Currently, the best-known text-to-image AI systems, like Stable Diffusion and DALL-E 2, are based on diffusion models for image generation and transformers for speech understanding. This enables high-quality image generation for text input.
However, the systems require multiple inference steps - and thus strong hardware - for good results. According to the Paella research team, this can complicate application scenarios for end users.
Back to GANs
The team introduces Paella, a text-to-image model with 573 million parameters. According to the researchers, it uses a performance-optimized f8-VQGAN architecture (convolutional neural network, see explanatory video at the end of the article) with a medium compression ratio and CLIP embeddings.
GA networks became widespread as deepfakes gained popularity before recently being eclipsed by diffusion methods. However, the research team sees the Paella architecture as a high-performance alternative to Diffusion and Transformer: Paella can generate a 256 x 256 pixel image in just eight steps and in less than 500 milliseconds on an Nvidia A100 GPU. Paella was trained for two weeks with 600 million images from the LAION-5B aesthetics dataset on 64 Nvidia A100 GPUs.
With our model, we can sample images with as few as 8 steps while still achieving high-fidelity results, making the model attractive for use-cases that are limited by requirements on latency, memory or computational complexity.
From the paper
In addition to image generation, Paella can modify the input images with techniques such as inpainting (changing the content of the image based on the text), outpainting (expanding the subject based on the text), and structural editing. Paella also supports prompt variations such as specific painting styles (e.g. watercolor).
The research team particularly highlights the small amount of code - just 400 lines - used to train and run Paella. This simplicity compared to transformer and diffusion models could make generative AI techniques manageable for more people, including those outside of research, they say.
The team makes its code and model available on Github. A demo of Paella is available at Huggingface.
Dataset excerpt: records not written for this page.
Relaxed structures: SiGe5N8

One point defect at a time was put into SiGe5N8: N vacancy (site 1 of 8); N vacancy (site 3 of 8); N vacancy (site 8 of 8). The perfect cell has 28 atoms. Its lattice was held, and the atoms relaxed.

A neutral N vacancy (site 1 of 8) in SiGe5N8 (Pm), 28-atom cell, spin-polarized, relaxed in PBEsol (VASP):
27
Lattice="0 0 6.1047 7.968 -0.0038 0 3.9807 6.9201 0" pbc="T T T"
Ge 5.416 1.247 0.749
N 6.905 2.389 0.728
Ge 2.259 1.571 0.777
N 3.936 2.323 0.768
Ge 4.198 4.144 0.784
N 10.448 4.803 0.787
N 6.636 6.669 0.801
N 5.711 0.329 2.289
N 1.283 2.083 2.289
Si 7.631 2.728 2.289
N 5.072 4.691 2.289
Ge 9.536 5.392 2.289
Ge 6.801 5.5 2.289
Ge 5.416 1.247 3.83
Ge 2.259 1.571 3.801
N 3.936 2.323 3.81
Ge 4.198 4.144 3.794
N 10.448 4.803 3.792
N 6.636 6.669 3.778
N 6.905 2.389 3.85
N 5.482 0.219 5.342
N 1.317 1.992 5.342
Si 7.743 2.816 5.342
N 7.963 4.538 5.342
N 5.018 4.683 5.342
Ge 9.637 5.306 5.342
Ge 6.539 5.715 5.342

A neutral N vacancy (site 3 of 8) in SiGe5N8 (Pm), 28-atom cell, spin-polarized, relaxed in PBEsol (VASP):
27
Lattice="0 0 6.1047 7.968 -0.0038 0 3.9807 6.9201 0" pbc="T T T"
Ge 5.449 1.186 0.763
Ge 2.275 1.662 0.765
N 3.999 2.318 0.757
N 6.921 2.344 0.763
Ge 4.315 4.147 0.824
N 10.514 4.761 0.789
N 6.524 6.74 0.783
N 5.498 0.175 2.289
N 1.339 2.108 2.289
Si 7.71 2.801 2.289
N 7.88 4.527 2.289
Ge 9.587 5.253 2.289
Ge 6.409 5.66 2.289
Ge 5.449 1.186 3.816
Ge 2.275 1.662 3.814
N 3.999 2.318 3.822
N 6.921 2.344 3.815
Ge 4.315 4.147 3.754
N 10.514 4.761 3.79
N 6.524 6.74 3.795
N 5.473 0.171 5.342
N 1.34 2.112 5.342
Si 7.713 2.833 5.342
N 7.968 4.553 5.342
N 5.066 4.678 5.342
Ge 9.671 5.253 5.342
Ge 6.556 5.736 5.342

A neutral N vacancy (site 8 of 8) in SiGe5N8 (Pm), 28-atom cell, spin-polarized, relaxed in PBEsol (VASP):
27
Lattice="0 0 6.1047 7.968 -0.0038 0 3.9807 6.9201 0" pbc="T T T"
N 3.981 2.294 0.744
Ge 5.448 1.153 0.831
Ge 2.259 1.649 0.763
N 6.918 2.362 0.775
Ge 4.245 4.102 0.758
N 10.495 4.758 0.77
N 6.569 6.746 0.769
N 1.326 2.086 2.289
Si 7.716 2.839 2.289
N 7.947 4.568 2.289
N 5.053 4.666 2.289
Ge 9.627 5.344 2.289
Ge 6.537 5.728 2.289
Ge 5.448 1.153 3.747
Ge 2.259 1.649 3.816
N 3.981 2.294 3.834
N 6.918 2.362 3.804
Ge 4.245 4.102 3.82
N 10.495 4.758 3.809
N 6.569 6.746 3.81
N 5.498 0.188 5.342
N 1.321 2.077 5.342
Si 7.701 2.811 5.342
N 7.956 4.533 5.342
N 5.077 4.67 5.342
Ge 9.637 5.275 5.342
Ge 6.574 5.732 5.342

Relaxed structures: Ba2OsN2

In Ba2OsN2, every N atom was replaced by P or As. Each began in the structure of Ba2OsN2, and the atoms and the lattice relaxed within its symmetry.

Ba2OsN2 (I4/mmm), relaxed in PBEsol (VASP):
{"group": "I4/mmm", "cell": {"a": 4.141, "c": 12.836}, "sites": [["Ba", "4e", 0, 0, 0.363], ["N", "4e", 0, 0, 0.1419], ["Os", "2a", 0, 0, 0]]}

Ba2OsN2 (I4/mmm), relaxed in TM (VASP):
{"group": "I4/mmm", "cell": {"a": 4.152, "c": 12.962}, "sites": [["Ba", "4e", 0, 0, 0.3632], ["N", "4e", 0, 0, 0.1412], ["Os", "2a", 0, 0, 0]]}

Image generation is fast and matches the text, but image quality cannot yet match diffusion models.
However, the researchers point to the comparatively small number of images used for training, which makes it difficult to make a fair comparison with other models, "especially when many of these models are kept private."
In this sense, the authors see Paella, along with the publication of the model and code, as contributing to "reproducible and transparent science." The lead author of the Paella study is Dominic Rampas of the Ingolstadt University of Technology.